Problem details:
According to the comments on liberty and hypocrisy, in which court decision did Roger Taney declare slaves not people but property?

Text shown:
● ● ● ● ●

Plus if they can use this Religious Liberty defense for everything, well as a non-Christian the fact that they try to inforce Christian laws infringes upon my Religious Liberty...or for my brother who is an Atheist, his “non-religious” liberty eh? But I guess that doesn't matter....after all to them only Christians count....funny, how the most peaceful and inclusive teachings spawned such bigotry and hatred... really crazy that these fringe Christians seem to do the exact opposite of what Jesus would do....
Steadmund Brand
It reminds me of one of the sharpest anti - American Revolution comments made in Great Britain. Dr. Samuel Johnson commented something to the effect, "Isn't it fascinating that some of the strongest voices for liberty and freedom there also are the largest owners of slaves!" I'm afraid that hypocrisy always gets some covering up by outspoken individuals.
Not that Johnson was free of this. He was the recipient of a royal financial gift every year in honor of his work as a scholar and writer - at the same time that he was attacking the colonists. In a sense he was a royal propagandist. Also, there were plenty of loyal colonists in the Caribbean colonies, and even the British isles of the 1770s who had slaves as well. It was just the breast beating of the likes of Patrick Henry, or Jefferson, or Madison, or Washington about fighting for freedom sounded questionable due to the sizes of their plantations.
During the American Civil War Southern plantation owners or slavery defenders pointed out the hypocrisy of Northern industrialists who worked their employees harshly to squeeze as much out of their work as profit as possible (and would continue doing so up to the Progressive Era). The slave owners pointed out that they at least fed, clothed, and housed their slaves, unlike the Northern industrialists. Of course this overlooked that 1) slave owners used more corporeal punishment for recalcitrant or difficult slaves, and 2) the slave owning Chief Justice of the U.S. Roger Taney (in the Dred Scott decision) declared slaves not people but property.
So this issue is not an entirely new one - the cause of the collision is different now.

● ● ● ● ●

Recorded information:
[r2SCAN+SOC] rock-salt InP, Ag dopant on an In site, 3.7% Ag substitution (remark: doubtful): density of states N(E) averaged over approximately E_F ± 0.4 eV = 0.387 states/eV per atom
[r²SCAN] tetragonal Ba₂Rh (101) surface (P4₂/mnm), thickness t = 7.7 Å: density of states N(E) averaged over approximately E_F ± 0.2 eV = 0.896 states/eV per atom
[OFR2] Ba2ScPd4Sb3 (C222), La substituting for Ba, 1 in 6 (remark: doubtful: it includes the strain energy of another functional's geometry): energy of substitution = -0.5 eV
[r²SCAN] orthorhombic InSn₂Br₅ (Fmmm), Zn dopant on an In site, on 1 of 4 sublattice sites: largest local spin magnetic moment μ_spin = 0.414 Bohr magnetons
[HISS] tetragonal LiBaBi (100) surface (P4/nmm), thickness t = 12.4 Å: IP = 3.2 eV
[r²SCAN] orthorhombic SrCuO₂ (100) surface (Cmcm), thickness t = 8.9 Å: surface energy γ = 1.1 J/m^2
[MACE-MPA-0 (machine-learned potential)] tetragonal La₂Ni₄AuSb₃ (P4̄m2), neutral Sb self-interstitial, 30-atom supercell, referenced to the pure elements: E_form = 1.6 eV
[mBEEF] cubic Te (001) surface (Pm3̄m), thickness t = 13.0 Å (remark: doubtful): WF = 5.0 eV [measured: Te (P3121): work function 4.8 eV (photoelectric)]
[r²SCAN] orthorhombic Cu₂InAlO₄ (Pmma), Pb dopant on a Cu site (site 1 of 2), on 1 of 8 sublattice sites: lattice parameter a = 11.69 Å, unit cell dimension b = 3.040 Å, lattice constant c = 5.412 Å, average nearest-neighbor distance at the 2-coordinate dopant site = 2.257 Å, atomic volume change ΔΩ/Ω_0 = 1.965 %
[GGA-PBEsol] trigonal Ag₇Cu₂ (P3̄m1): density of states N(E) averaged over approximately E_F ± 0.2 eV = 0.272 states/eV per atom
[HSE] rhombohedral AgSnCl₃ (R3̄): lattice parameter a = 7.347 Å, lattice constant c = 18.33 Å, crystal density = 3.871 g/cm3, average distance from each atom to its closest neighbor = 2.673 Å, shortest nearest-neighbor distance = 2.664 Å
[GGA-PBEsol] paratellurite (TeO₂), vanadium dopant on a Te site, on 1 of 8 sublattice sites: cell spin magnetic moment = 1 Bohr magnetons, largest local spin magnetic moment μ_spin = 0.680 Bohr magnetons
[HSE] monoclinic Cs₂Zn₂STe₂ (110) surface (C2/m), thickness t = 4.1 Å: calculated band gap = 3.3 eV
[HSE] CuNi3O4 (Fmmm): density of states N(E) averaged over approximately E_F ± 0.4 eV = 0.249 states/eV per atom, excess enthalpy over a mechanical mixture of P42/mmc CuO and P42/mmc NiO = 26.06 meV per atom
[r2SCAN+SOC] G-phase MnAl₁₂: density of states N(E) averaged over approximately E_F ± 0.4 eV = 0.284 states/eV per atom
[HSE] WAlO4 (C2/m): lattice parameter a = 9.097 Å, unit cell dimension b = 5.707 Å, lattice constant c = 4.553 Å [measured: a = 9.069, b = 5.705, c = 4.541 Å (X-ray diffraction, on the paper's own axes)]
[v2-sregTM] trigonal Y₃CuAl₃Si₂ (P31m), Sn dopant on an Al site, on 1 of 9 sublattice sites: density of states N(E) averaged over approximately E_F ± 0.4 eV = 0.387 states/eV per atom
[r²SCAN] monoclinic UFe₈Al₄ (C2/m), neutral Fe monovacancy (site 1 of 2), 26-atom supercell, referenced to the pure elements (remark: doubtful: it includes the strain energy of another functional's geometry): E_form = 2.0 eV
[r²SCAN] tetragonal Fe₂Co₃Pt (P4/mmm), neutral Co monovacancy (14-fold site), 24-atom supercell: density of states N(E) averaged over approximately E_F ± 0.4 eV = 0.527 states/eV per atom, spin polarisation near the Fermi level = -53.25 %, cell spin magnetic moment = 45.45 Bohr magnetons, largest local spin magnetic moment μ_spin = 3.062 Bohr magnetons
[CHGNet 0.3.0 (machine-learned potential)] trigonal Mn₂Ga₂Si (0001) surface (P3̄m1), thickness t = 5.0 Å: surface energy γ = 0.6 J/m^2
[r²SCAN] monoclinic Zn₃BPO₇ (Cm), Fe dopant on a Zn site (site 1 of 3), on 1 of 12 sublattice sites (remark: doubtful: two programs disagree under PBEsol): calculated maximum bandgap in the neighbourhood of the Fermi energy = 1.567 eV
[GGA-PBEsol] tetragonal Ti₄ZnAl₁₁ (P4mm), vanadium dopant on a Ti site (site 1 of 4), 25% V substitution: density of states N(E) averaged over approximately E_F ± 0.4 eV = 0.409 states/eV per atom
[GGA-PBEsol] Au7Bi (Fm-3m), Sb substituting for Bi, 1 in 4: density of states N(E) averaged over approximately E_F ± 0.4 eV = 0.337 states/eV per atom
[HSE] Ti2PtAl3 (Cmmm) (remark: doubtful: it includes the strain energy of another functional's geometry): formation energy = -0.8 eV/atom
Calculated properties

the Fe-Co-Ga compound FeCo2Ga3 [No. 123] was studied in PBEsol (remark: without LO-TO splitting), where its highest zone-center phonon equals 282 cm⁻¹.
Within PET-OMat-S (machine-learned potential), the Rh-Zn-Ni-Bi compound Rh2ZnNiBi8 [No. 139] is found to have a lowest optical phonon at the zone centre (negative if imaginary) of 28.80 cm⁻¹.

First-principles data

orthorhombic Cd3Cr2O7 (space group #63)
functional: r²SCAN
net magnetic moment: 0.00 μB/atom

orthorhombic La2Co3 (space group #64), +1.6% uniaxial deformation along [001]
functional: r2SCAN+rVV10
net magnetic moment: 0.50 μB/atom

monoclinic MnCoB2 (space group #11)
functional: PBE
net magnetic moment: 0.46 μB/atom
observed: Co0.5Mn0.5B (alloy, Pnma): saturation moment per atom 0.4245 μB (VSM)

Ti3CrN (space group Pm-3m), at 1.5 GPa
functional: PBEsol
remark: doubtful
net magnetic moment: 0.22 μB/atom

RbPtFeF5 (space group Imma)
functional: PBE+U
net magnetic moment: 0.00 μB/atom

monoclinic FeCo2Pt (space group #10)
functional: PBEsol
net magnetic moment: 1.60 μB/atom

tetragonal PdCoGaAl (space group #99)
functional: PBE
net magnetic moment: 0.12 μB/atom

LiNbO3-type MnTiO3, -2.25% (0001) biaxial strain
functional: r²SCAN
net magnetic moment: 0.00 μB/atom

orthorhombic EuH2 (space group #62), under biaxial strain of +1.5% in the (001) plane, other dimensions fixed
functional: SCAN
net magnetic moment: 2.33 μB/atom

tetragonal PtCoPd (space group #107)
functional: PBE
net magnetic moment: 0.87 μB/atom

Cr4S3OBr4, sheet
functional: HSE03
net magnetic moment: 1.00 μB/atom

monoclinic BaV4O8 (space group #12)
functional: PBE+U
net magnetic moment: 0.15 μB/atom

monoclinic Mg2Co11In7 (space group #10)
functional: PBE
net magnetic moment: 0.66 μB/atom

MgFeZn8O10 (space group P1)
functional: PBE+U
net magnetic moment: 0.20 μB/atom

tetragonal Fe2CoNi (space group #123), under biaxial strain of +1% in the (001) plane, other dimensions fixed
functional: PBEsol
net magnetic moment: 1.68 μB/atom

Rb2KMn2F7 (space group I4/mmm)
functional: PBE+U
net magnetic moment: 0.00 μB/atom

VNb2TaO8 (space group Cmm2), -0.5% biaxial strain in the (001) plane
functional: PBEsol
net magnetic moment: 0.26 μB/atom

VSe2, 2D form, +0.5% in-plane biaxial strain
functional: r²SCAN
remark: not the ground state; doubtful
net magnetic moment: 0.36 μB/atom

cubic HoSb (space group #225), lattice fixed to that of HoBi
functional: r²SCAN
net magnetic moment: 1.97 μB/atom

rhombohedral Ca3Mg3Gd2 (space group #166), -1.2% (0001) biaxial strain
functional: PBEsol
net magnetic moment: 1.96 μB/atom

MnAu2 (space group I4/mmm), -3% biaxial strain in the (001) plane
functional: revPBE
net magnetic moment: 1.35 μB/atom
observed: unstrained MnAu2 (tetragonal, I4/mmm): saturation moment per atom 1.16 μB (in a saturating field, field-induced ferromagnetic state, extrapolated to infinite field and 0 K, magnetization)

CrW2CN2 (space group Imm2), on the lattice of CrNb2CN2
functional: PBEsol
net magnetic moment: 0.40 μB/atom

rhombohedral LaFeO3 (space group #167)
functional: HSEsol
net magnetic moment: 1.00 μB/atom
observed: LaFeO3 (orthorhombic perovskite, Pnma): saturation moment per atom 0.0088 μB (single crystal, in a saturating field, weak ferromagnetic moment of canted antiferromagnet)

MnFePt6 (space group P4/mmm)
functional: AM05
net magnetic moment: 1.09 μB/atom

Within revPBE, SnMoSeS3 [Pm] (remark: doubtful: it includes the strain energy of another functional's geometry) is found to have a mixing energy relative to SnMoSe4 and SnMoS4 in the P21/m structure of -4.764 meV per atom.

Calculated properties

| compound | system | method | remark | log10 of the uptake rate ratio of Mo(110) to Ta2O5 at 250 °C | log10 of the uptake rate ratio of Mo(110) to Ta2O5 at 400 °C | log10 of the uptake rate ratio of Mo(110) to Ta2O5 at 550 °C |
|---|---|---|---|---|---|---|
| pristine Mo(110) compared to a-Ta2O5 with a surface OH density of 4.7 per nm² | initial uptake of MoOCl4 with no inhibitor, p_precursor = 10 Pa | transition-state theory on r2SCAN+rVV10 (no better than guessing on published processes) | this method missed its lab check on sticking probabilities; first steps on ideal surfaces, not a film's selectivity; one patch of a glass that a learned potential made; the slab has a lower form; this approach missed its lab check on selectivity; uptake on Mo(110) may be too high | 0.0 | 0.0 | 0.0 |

● ● ● ● ●

Exercise answer:
The Dred Scott decision.